SB42 would direct the Virginia Department of Education to evaluate moving unpaid school meal balances from individual school budgets to school-division accounts and report on fiscal impacts, equity, and best practices after schools used the Community Eligibility Provision (CEP). The subcommittee reported the bill 8–2.

Senator Rome introduced SB42, which directs the Virginia Department of Education to evaluate the fiscal and equity implications of requiring school divisions — rather than individual schools — to absorb unpaid school meal balances at the end of each school year. The bill asks the department to review uncollectible meal debt totals by district, disaggregate socioeconomic data for affected students and families, analyze local funding impacts, identify current funding sources used to cover meal debt, and collect local best practices for handling uncollectible balances.

The senator cited Prince William County as an example, where many schools participate in the federal Community Eligibility Provision (CEP) and others still close the year with significant unpaid meal balances. He said reassigning end-of-year debt to the larger school-division budget would be less disruptive to individual school budgets. Todd Walton of the Virginia Education Association testified in support, arguing that assuring students access to meals is foundational to learning and reduces barriers to cognitive function and focus.

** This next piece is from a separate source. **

DFT results

1. Mn2TeO6 (P4_2/mnm), uniaxially strained by -3% along [110], zero transverse strain: PBEsol net magnetization 0.7 μB/atom
2. gallium(III) antimonide-I, uniaxially strained by +3% along [110], zero transverse strain: B3LYP calculated VBM–CBM gap 0.5 eV [expt.: unstrained GaSb (sphalerite, F-43m): band gap 0.72 eV]
3. C14 HfFe2 (P6_3/mmc), under an applied pressure of 5 GPa: CHGNet 0.3.0 (machine-learned potential) V/N 14 Å^3/atom
4. TiNbO4 (Cmmm), +1.12% shear strain between [001] and [010]: PBEsol mean nearest-neighbor separation 1.982 Å, min. Ti–1NN distance 1.970 Å, longest Ti–X distance (X = first-shell neighbor) 1.988 Å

The committee moved and seconded to report SB42 out of the subcommittee; the clerk recorded the roll and the bill was reported on a vote of 8 to 2. The bill will proceed through the usual legislative process and any implementation would depend on future statute or appropriations decisions.

The transcript contains an apparent numeric transcription anomaly when describing the size of a school division budget; the committee record does not specify an exact division-dollar figure in its formal action. The bill itself tasks the Department of Education with an evaluation and reporting requirement rather than imposing an immediate fiscal mandate on school divisions.